More stairs! We had 6 days in Lucca which should have been a good chance to rest, relax and recover from the first couple of weeks and set out with vigour to explore all that Italy has to offer. We had some transport dramas getting there and an airbnb host who was insistent on a precise arrival time so she could explain (with the help of a friend who spoke english, how to turn the stove on, what to do if the electricity tripped and how to negotiate the 4 recycle bins). Lugging luggage up those narrow flights of steps after a long day negotiating transport issues you really just want to relax, not get a run down of how every little detail works. Most of the locations I’d stay up to this point left you to your own devices with often too little information, but this was a detailed initiation and too much information! Still, the place was nice and well equipped. The wifo was dodgy, which turned out to be pretty common just about everywhere we stayed.
Unfortunately, behind the scenes there were some serious in-house issues we were dealing with. Communication, decision making, planning; all were not going well. It was a pretty rocky week and we were all looking for early flights home. A bit of a disaster really. Still, we were in Italy. We pushed through and tried to make the most of it.
Still being fairly new to the concept of Walled Towns, I set out to walk around the top of the Lucca Walls.

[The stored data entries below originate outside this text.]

Computed values

titanium nickel silicide TiNiSi2 in Pmn21, (100) facet, 5.7 Å slab by GGA-PBE -> average nearest-neighbour interatomic distance 2.417 Å, slab thickness between the outermost nuclei 4.099 Å, shortest interatomic contact 2.312 Å
TiCoCuAl in P4mm, (110) surface, 9.9 Å film by GGA-PBEsol -> average nearest-neighbour interatomic distance 2.437 Å, slab thickness between the outermost nuclei 8.199 Å, shortest interatomic contact 2.326 Å
bismuth gallium tantalum selenide BiGaTa2Se8 in P2, freestanding sheet, 2 layers thick by PBE+D3(BJ) -> average nearest-neighbour interatomic distance 2.498 Å, vertical height h between the lowest and highest atoms 9.261 Å, average layer-to-layer distance 5.950 Å
Cd2SeTe in R3m, (11-20) surface, 6.7 Å film by GGA-PBEsol -> average nearest-neighbour interatomic distance 2.633 Å, slab thickness between the outermost nuclei 4.999 Å, shortest interatomic contact 2.568 Å
NiSi in Pmmn, (100) surface, 7.4 Å film by GGA-PBEsol -> average nearest-neighbour interatomic distance 2.300 Å, slab thickness between the outermost nuclei 5.899 Å, shortest interatomic contact 2.255 Å
Ga3PAsSb (100) in Imm2, 8.1 Å slab by DFT-LDA -> average nearest-neighbour interatomic distance 2.406 Å, slab thickness between the outermost nuclei 6.646 Å, shortest interatomic contact 2.313 Å
NiAs-type CrSb (10-10) in P63/mmc, 13.7 Å slab by GGA-PBEsol -> average nearest-neighbour interatomic distance 2.679 Å, slab thickness between the outermost nuclei 12.53 Å, shortest interatomic contact 2.671 Å
B2 NiAl (110), 8.2 Å slab by GGA-PBE -> average nearest-neighbour interatomic distance 2.458 Å, slab thickness between the outermost nuclei 6.273 Å, shortest interatomic contact 2.416 Å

And wow, these walls are wide and beautiful. Like a boulevard. About 4km long and I was blessed with intermittent light sun showers along the way. Lucca is a great little town with a gazillion churches. Very few cars in the Old Town so lots of push bikes. We stayed just outside the walls with a rural scene from the back door but not far from a main street. I couldn’t live in Italy based solely on the sirens of the emergency vehicles. Like a cross between a high pitched wail and a clown honking a seriously annoying air horn.
I’m not a huge fan of sculptures in general. But I was pretty taken by the work of Andrea Roggi that was dotted around Lucca. I’d have one of these in my garden for sure.